Since R6, NGINX Plus supports a solution for fast and easy configuration in an
active‑passive high‑availability (HA) setup, based on keepalived.

The keepalived open source project includes three components:

- The keepalived daemon for Linux servers.
- An implementation of the Virtual Router Redundancy Protocol (VRRP) to manage
virtual routers (virtual IP addresses, or VIPs).
VRRP ensures that there is a master node at all times. The backup node
listens for VRRP advertisement packets from the master node. If it does not
receive an advertisement packet for a period longer than three times the
configured advertisement interval, the backup node takes over as master and
assigns the configured VIPs to itself.
- A health‑check facility to determine whether a service (for example, a web
server, PHP backend, or database server) is up and operational.

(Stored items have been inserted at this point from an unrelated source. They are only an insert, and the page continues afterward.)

{"formula": "palladium tetrafluoride", "sg": "Fdd2, No. 43", "case": "biaxial ε∥ = +1.6%, (001) plane", "xc": "DFT-PBEsol", "cell volume per atom [Å^3/atom]": 12.8, "expt.": "unstrained PdF4 (Fdd2): volume 12.57 Å³/atom (diffraction)"}
{"formula": "Fe1 Pd2 Ru1 Ti8", "sg": "I4/mmm, No. 139", "xc": "DFT (LDA)", "DOS within ~0.4 eV of EF [states/eV per atom]": 0.893}
{"formula": "Y3Ni2O6", "sg": "I4/mmm", "xc": "MACE-MPA-0 (machine-learned potential)", "elastic stiffness constant C44 [GPa]": 8.61, "νH": 0.351}
{"formula": "Nb1 O5 V1", "sg": "Ama2, No. 40", "xc": "DFT-HSE06", "computed bandgap [eV]": 3.56}
{"formula": "Au1 In1 Li2", "sg": "F4̄3m, No. 216", "xc": "DFT-r2SCAN", "room-temperature resistivity [μΩ·cm]": 9.2}
{"formula": "Ag1 Mg2 Pt1", "sg": "Fm3̄m, No. 225", "xc": "SCAN+rVV10", "computed bandgap [eV]": 0.00}
{"formula": "Br1 Cd1 H1 O1", "sg": "P6₃mc, No. 186", "case": "biaxial ε∥ = +3%, (0001) plane", "xc": "DFT-PBEsol", "E_strain [meV/atom]": 8.129, "mean in-plane stress (negative in compression) [GPa]": 2.617}
{"formula": "rhombohedral barium titanate", "case": "biaxial ε∥ = +2%, (101̄0) plane", "xc": "DFT-HSE06", "computed bandgap [eV]": 3.86, "expt.": "BaTiO3 (P4mm): band gap 3.3 eV (n-type)"}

Computed values

Ba2Cu5Si2 [C2/m], (10-1) surface / DFT-r2SCAN / surface energy σ 0.7 J m-2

First-principles data

- Cs4K2SbP (P-6m2): PBEsol elastic modulus C33 23.22 GPa, elastic modulus C44 5.26 GPa, isotropic Poisson ratio (VRH) 0.291, polycrystalline longitudinal elastic wave velocity v_l 2.362 km/s, transverse sound velocity v_t of the polycrystalline aggregate 1.282 km/s, elastic Debye temperature θ_D 120.2 K
- Sr₂PtAuGa₁₂ (I4/mmm, tetragonal): PBEsol elastic modulus C33 116.6 GPa, elastic modulus C44 31.10 GPa, isotropic Poisson ratio (VRH) 0.330, polycrystalline longitudinal elastic wave velocity v_l 3.831 km/s, transverse sound velocity v_t of the polycrystalline aggregate 1.930 km/s, elastic Debye temperature θ_D 239.7 K
- RbLiZnTe₂ (I4̄m2, tetragonal): LDA elastic modulus C33 47.16 GPa, elastic modulus C44 15.79 GPa, isotropic Poisson ratio (VRH) 0.266, polycrystalline longitudinal elastic wave velocity v_l 3.268 km/s, transverse sound velocity v_t of the polycrystalline aggregate 1.846 km/s, elastic Debye temperature θ_D 204.1 K
- CaRuC (P4/nmm): HSE06 elastic modulus C33 71.72 GPa, elastic modulus C44 14.93 GPa, isotropic Poisson ratio (VRH) 0.234, polycrystalline longitudinal elastic wave velocity v_l 5.242 km/s, transverse sound velocity v_t of the polycrystalline aggregate 3.087 km/s, elastic Debye temperature θ_D 380.8 K
- Ba₄AsTe₂Br (I4/mmm, tetragonal): PBEsol elastic modulus C33 57.13 GPa, elastic modulus C44 10.66 GPa, isotropic Poisson ratio (VRH) 0.266, polycrystalline longitudinal elastic wave velocity v_l 3.235 km/s, transverse sound velocity v_t of the polycrystalline aggregate 1.828 km/s, elastic Debye temperature θ_D 177.5 K
- Sr₄PdCuZn₂ (P6̄m2, hexagonal): r2SCAN+D3(BJ) elastic modulus C33 29.04 GPa, elastic modulus C44 6.22 GPa, isotropic Poisson ratio (VRH) 0.333, polycrystalline longitudinal elastic wave velocity v_l 3.028 km/s, transverse sound velocity v_t of the polycrystalline aggregate 1.515 km/s, elastic Debye temperature θ_D 158.6 K
- LuCoC₂ (P4/nmm, tetragonal): PBEsol elastic modulus C33 420.6 GPa, elastic modulus C44 82.88 GPa, isotropic Poisson ratio (VRH) 0.272, polycrystalline longitudinal elastic wave velocity v_l 5.947 km/s, transverse sound velocity v_t of the polycrystalline aggregate 3.329 km/s, elastic Debye temperature θ_D 504.4 K; vs experimental value: LuCoC2 (orthorhombic CeNiC2-type, Amm2): Debye temperature 444 K (calorimetric, low temperature specific heat)
- Pd₉AuSn₂ (P4/mmm, tetragonal): PBEsol elastic modulus C33 220.1 GPa, elastic modulus C44 65.73 GPa, isotropic Poisson ratio (VRH) 0.390, polycrystalline longitudinal elastic wave velocity v_l 4.419 km/s, transverse sound velocity v_t of the polycrystalline aggregate 1.878 km/s, elastic Debye temperature θ_D 253.4 K
- Nb₂Mn₃Au (P6₃/mmc, hexagonal): r2SCAN elastic modulus C33 366.9 GPa, elastic modulus C44 84.54 GPa, isotropic Poisson ratio (VRH) 0.321, polycrystalline longitudinal elastic wave velocity v_l 5.882 km/s, transverse sound velocity v_t of the polycrystalline aggregate 3.017 km/s, elastic Debye temperature θ_D 417.3 K
- LaZnGe (P6₃/mmc, hexagonal): r2SCAN elastic modulus C33 122.3 GPa, elastic modulus C44 56.81 GPa, isotropic Poisson ratio (VRH) 0.199, polycrystalline longitudinal elastic wave velocity v_l 4.840 km/s, transverse sound velocity v_t of the polycrystalline aggregate 2.968 km/s, elastic Debye temperature θ_D 342.3 K
- YSc₄GaN₆ (P3m1, trigonal), lattice fixed to that of YSc₄InN₆: r2SCAN elastic modulus C33 381.8 GPa, elastic modulus C44 83.11 GPa, isotropic Poisson ratio (VRH) 0.271, polycrystalline longitudinal elastic wave velocity v_l 7.735 km/s, transverse sound velocity v_t of the polycrystalline aggregate 4.337 km/s, elastic Debye temperature θ_D 625.6 K
- La3Te4 (R-3m): r2SCAN+rVV10 elastic modulus C33 36.64 GPa, elastic modulus C44 9.31 GPa, isotropic Poisson ratio (VRH) 0.305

- C2/m CoGe(100) on P2/c MgWO4(110): r2SCAN+rVV10 with HSE06 band edges (remark: this method failed a lab check: a barrier's change between two metals on one substrate) n-type barrier height 0.98 eV, p-type barrier height 3.83 eV
- YB₄(100) contact to CaZn₂As₂(0001): r2SCAN+rVV10 with HSE06 band edges (remark: this method failed a lab check: a barrier's change between two metals on one substrate) n-type barrier height 0.21 eV, p-type barrier height 1.01 eV
- Nb(111) contact to trigonal La₂O₃(0001): r2SCAN+rVV10 with HSE06 band edges (remark: this method failed a lab check: a barrier's change between two metals on one substrate) n-type barrier height 1.29 eV, p-type barrier height 3.98 eV
- Hf₅Si₃(0001) contact to SrF₂(111): r2SCAN+rVV10 with HSE06 band edges (remark: this method failed a lab check: a barrier's change between two metals on one substrate) n-type barrier height 2.02 eV, p-type barrier height 7.05 eV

If a service on the master node fails the configured number of health
checks, keepalived reassigns the virtual IP address from the master node to the
backup (passive) node.

1. Configuring High Availability
---

Run the nginx-ha-setup script on both nodes as the root user (the script is
distributed in the nginx-ha-keepalived package, which must be installed in
addition to the base NGINX Plus package). The script configures a highly
available NGINX Plus environment with an active‑passive pair of nodes acting as
master and backup. It prompts for the following data:

- IP address of the local and remote nodes (one of which will be configured as
the master, the other as the backup)
- One additional free IP address to be used as the cluster endpoint’s
(floating) VIP

The configuration of the keepalived daemon is recorded in separate configuration
file /etc/keepalived/keepalived.conf. The configuration blocks in the file
control notification settings, the VIPs to manage, and the health checks to use
to test the services that rely on VIPs. Following is the configuration file
created by the nginx-ha-setup script on a CentOS 7 machine. Note that this is
not an NGINX Plus configuration file, so the syntax is different (semicolons are
not used to delimit directives, for example).

global_defs {
    vrrp_version 3
}

vrrp_script chk_manual_failover {
    script   "/usr/libexec/keepalived/nginx-ha-manual-failover"
    interval 10
    weight   50
}

vrrp_script chk_nginx_service {
    script   "/usr/libexec/keepalived/nginx-ha-check"
    interval 3
    weight   50
}

vrrp_instance VI_1 {
    interface                  eth0
    priority                   101
    virtual_router_id          51
    advert_int                 1
    accept
    garp_master_refresh        5
    garp_master_refresh_repeat 1
    unicast_src_ip             192.168.100.100

    unicast_peer {
        192.168.100.101
    }

    virtual_ipaddress {
        192.168.100.150
    }

    track_script {
        chk_nginx_service
        chk_manual_failover
    }

    notify "/usr/libexec/keepalived/nginx-ha-notify"
}

Describing the entire configuration is beyond the scope of this article, but a
few items are worth noting:

- Each node in the HA setup needs its own copy of the configuration file, with
values for the priority, unicast_src_ip, and unicast_peer directives that are
appropriate to the node’s role (master or backup).  
- The priority directive controls which host becomes the master, as explained 
in the next section.  
- The notify directive names the notification script included in the distribution,
which can be used to generate syslog messages (or other notifications) when a
state transition or fault occurs. 
- The value 51 for the virtual_router_id directive in the vrrp_instance VI_1 block 
is a sample value; change it as necessary to be unique in your environment.  
- If you have multiple pairs of keepalived instances (or other VRRP instances) 
running in your local network, create a vrrp_instance block for each one, with a 
unique name (like VI_1 in the example) and virtual_router_id number.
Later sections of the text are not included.